Alternatively we can use:

$ g++ -c -o file1.o file1.cpp
$ g++ -c -o file2.o file2.cpp
$ g++ -o hello file1.o file2.o

Here, we explicitly compile each .cpp file to an object file by passing -c and finally tell the compiler to link all of them to an executable. The good thing about this method is that is improves the time it takes to compile our program; the former will always compile each .cpp file while with the latter, you can skip compiling the .cpp files that haven’t been changed since the last compilation. Makefile rules come in handy here.

#include <header> or #include “header”?

We’ve seen two ways to include headers: either using the angled brackets or quotes. The difference is in the path the C++ compiler uses to find the header file; for angled brackets, it searches in the system directories which are dependent on the compiler and typically include the libraries installed on the system while the quoted brackets mean the compiler first searches in the local directory before going to the system directories. Typically you should use quotes for the header files in the project you’re currently working on, and angled brackets for libraries that aren’t included in your current project. SDL2 recommends a bit different approach and suggests the user should always use quotes for including SDL2 headers.

Furthermore, you can specify more directories to search for headers when invoking the compiler. The switch -I followed by a path adds the given path to the list of directories to use when searching for headers. E.g. the SDL2 command sdl2-config –cflags, which we use during compilation, could include e.g. the string “-I/usr/include/SDL2” when expanded, meaning the compiler should look for the headers in that directory.

Compiling and linking our program becomes more interesting when external libraries like SDL2 are used. To make it short, when compiling, the compiler needs to know where to find the header files. When linking, the compiler needs to know where to find the library files. In case of SDL2, we could e.g. use the following:

$ g++ -Wall -I/usr/include/SDL2 -c -o file1.o file1.cpp
$ g++ -Wall -I/usr/include/SDL2 -c -o file2.o file2.cpp
$ g++ -L/usr/lib -lSDL2 -lSDL2_ttf -o hello file1.o file2.o

Here, we pass the include path to the compiler while compiling using the -I switch, such that the compiler will be able to find the SDL2 header files.
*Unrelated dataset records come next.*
Al8W (I4/mmm), ε_biax = +2% in the (001) plane | r²SCAN+rVV10 | density of states within about 0.2 eV of the Fermi energy 0.445 states/eV per atom | elastic strain energy 6.435 meV/atom | average in-plane normal stress (+ tensile, − compressive) 2.913 GPa
Ca3WO6 (P21/c), +1% biaxial strain in the (100) plane | hybrid DFT (HSE06) | first-shell W bond distance (max.) 1.934 Å | (100) out-of-plane strain -0.712 %
Ge2H6O2S (Cmcm) | G0W0+BSE | binding energy Eb of the lowest-energy direct exciton 1.183 eV | energy of the lowest optically active exciton 4.629 eV | n(589 nm) with excitonic effects 1.771
YScN2 (C2/m) | hybrid DFT (HSE06) | calculated electronic band gap 1.0 eV
TiW2Mn (P4/nmm), +1.2% biaxial strain in the (001) plane | LAK | V/N 15 Å^3/atom
CoKBr3 (P6_3/mmc), ferromagnetic (0001) planes stacked antiferromagnetically | PBEsol+SOC | magnetization M 0.0 μB/atom
C50H48N6S2 (P-1) | r²SCAN+D3(BJ) (remark: doubtful: the cell isn't fully relaxed) | V/N 10 Å^3/atom
HfCe2O6 (P-3m1), -3% [0001] uniaxial strain, lateral dimensions fixed | DFT (r2SCAN) | mean nearest-neighbor separation 2.213 Å | shortest O–neighbor distance in the first coordination shell 2.077 Å | first-shell O bond distance (max.) 2.680 Å
In2Cu2AgNi (P3m1) | DFT (r2SCAN) | density of states within about 0.2 eV of the Fermi energy 0.292 states/eV per atom | G_Hill 38.93 GPa | Hill-averaged Young's modulus 105.1 GPa | C11 195.2 GPa | C12 102.7 GPa | C13 62.21 GPa
ε-Fe3C, -2.25% (0001) biaxial strain, out-of-plane dimension fixed | DFT-PBEsol | magnetization M 1.3 μB/atom [observed: unstrained Fe3C (cementite, Pnma): saturation moment per atom = 1.2 μB (291 K, average per Fe atom at 18 C)]
ZnFe2O4 (I41/amd) | DFT-PBEsol | optical reflectivity at a wavelength of 589 nm 16.01 % | index of refraction n for 589 nm light 2.250 | extinction coefficient k at 589 nm 0.392 | index of refraction n for 193 nm light 1.132 | extinction coefficient k at 193 nm 1.035 [observed: ZnFe2O4 (franklinite, Fd-3m): refractive index = 2.36 (at 589 nm)]
Co8Al (I4/mmm), spins ferromagnetic | DFT (r2SCAN) | V/N 11 Å^3/atom
K3SiCl7 (P4/mbm) | SevenNet-l3i5 (machine-learned potential) | formation energy -1.6 eV per atom
C6H4Te4 (P21/c) | HSE06+D3 | avg. NN distance at the Te site (2 neighbors) 2.093 Å
GaIn4PAs4 (Imm2) | DFT-PBEsol | G_Hill 29.80 GPa | Hill-averaged Young's modulus 76.62 GPa | Poisson's ratio (Voigt–Reuss–Hill average) 0.286 | empirical Vickers hardness estimate 4.500 GPa | longitudinal sound velocity vl (polycrystalline) 4.290 km/s | transverse wave speed cT in a polycrystalline solid 2.350 km/s
MoAs2 (C2/m), ε_biax = +3.6% in the (001) plane | r²SCAN+rVV10 | density of states within about 0.2 eV of the Fermi energy 0.452 states/eV per atom
Al4RuPt2 (R3m) | MACE-MPA-0 (machine-learned potential) | C44 50.05 GPa | Poisson's ratio (Voigt–Reuss–Hill average) 0.341 | longitudinal sound velocity vl (polycrystalline) 4.815 km/s | transverse wave speed cT in a polycrystalline solid 2.368 km/s | Debye temperature ΘD from the average sound velocity 318.8 K
Eu3SnSeTe3 (R3m) | hybrid DFT (HSE06) | maximum atom-resolved spin moment 6.968 μ_B
Ga4ZnLiCo6 (I4/mmm), ε_biax = +1% in the (100) plane | DFT-PBEsol | V/N 11 Å^3/atom
BiSe2 (R-3m) | HSE06+D3(BJ) | calculated electronic band gap 0.0 eV
LiCsO2 (C2/c) | DFT (LDA) | electron effective mass 1.00 m_0
PbGe3Te4 (R3m), at 3 GPa | DFT-PBEsol | calculated electronic band gap 0.3 eV
Al7P4Sb3 (R3), ε_biax = -2% in the (11-20) plane | SG4 | harmonic mean of the directional hole effective masses 0.313 m_0
Mo4S6TeSe (Pm) | vdW-DF2 (remark: doubtful: it includes the strain energy of another functional's geometry) | formation energy -0.7 eV per atom
PbInLuCl6 (P312) | SevenNet-0 (machine-learned potential) | C44 5.58 GPa | Poisson's ratio (Voigt–Reuss–Hill average) 0.391 | longitudinal sound velocity vl (polycrystalline) 2.423 km/s | transverse wave speed cT in a polycrystalline solid 1.024 km/s | Debye temperature ΘD from the average sound velocity 106.2 K
PtMoTiSi3 (Amm2), +2.4% [001] uniaxial strain, lateral dimensions fixed | mBEEF | density of states within about 0.2 eV of the Fermi energy 0.539 states/eV per atom
ScInN2 (Cm) | B3LYP | calculated direct gap Eg,dir 2.466 eV
InKI3 (R3) | GW (G0W0@r²SCAN) | calculated electronic band gap 2.1 eV
Sr3Mn2FeO9 (P3m1) | PBEsol+DMFT | largest lasting magnetic moment of any d shell in the paramagnetic regime 3.530 μ_B | maximum short-time (τ = 0) d-shell moment 3.714 μ_B
FeInI3 (C2/m) | r²SCAN+rVV10 | maximum atom-resolved spin moment 3.436 μ_B
Pd8LuLa3Cd4 (R-3m) | DFT-PBEsol | calculated electronic band gap 0.0 eV
Cs2NaMnH6 (P-3m1), spins parallel | BLYP | V/N 21 Å^3/atom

After compilation, we pass the compiler the path where to find libraries using the -L switch, and tell it which libraries to link using the -l switch (in this case, SDL2 and SDL2_ttf).

SDL2 provides us with the helper tool sdl2-config which can generate these for us. sdl2-config –cflags generates the correct -I line (and more) while sdl2-config –libs generates the switches required by the linker. This is the reason we call and expand sdl2-config when we compile our code that uses SDL2.

Exercise: Use our SDL code from our bus logic code. Create a new header file or files as necessary. Compile and run your code. Fill out all the holes so that your code will do everything: parse the input files, generate the labels required for the display and display the labels. Create an std::map to map route numbers to names.

If you made it here, congratulations.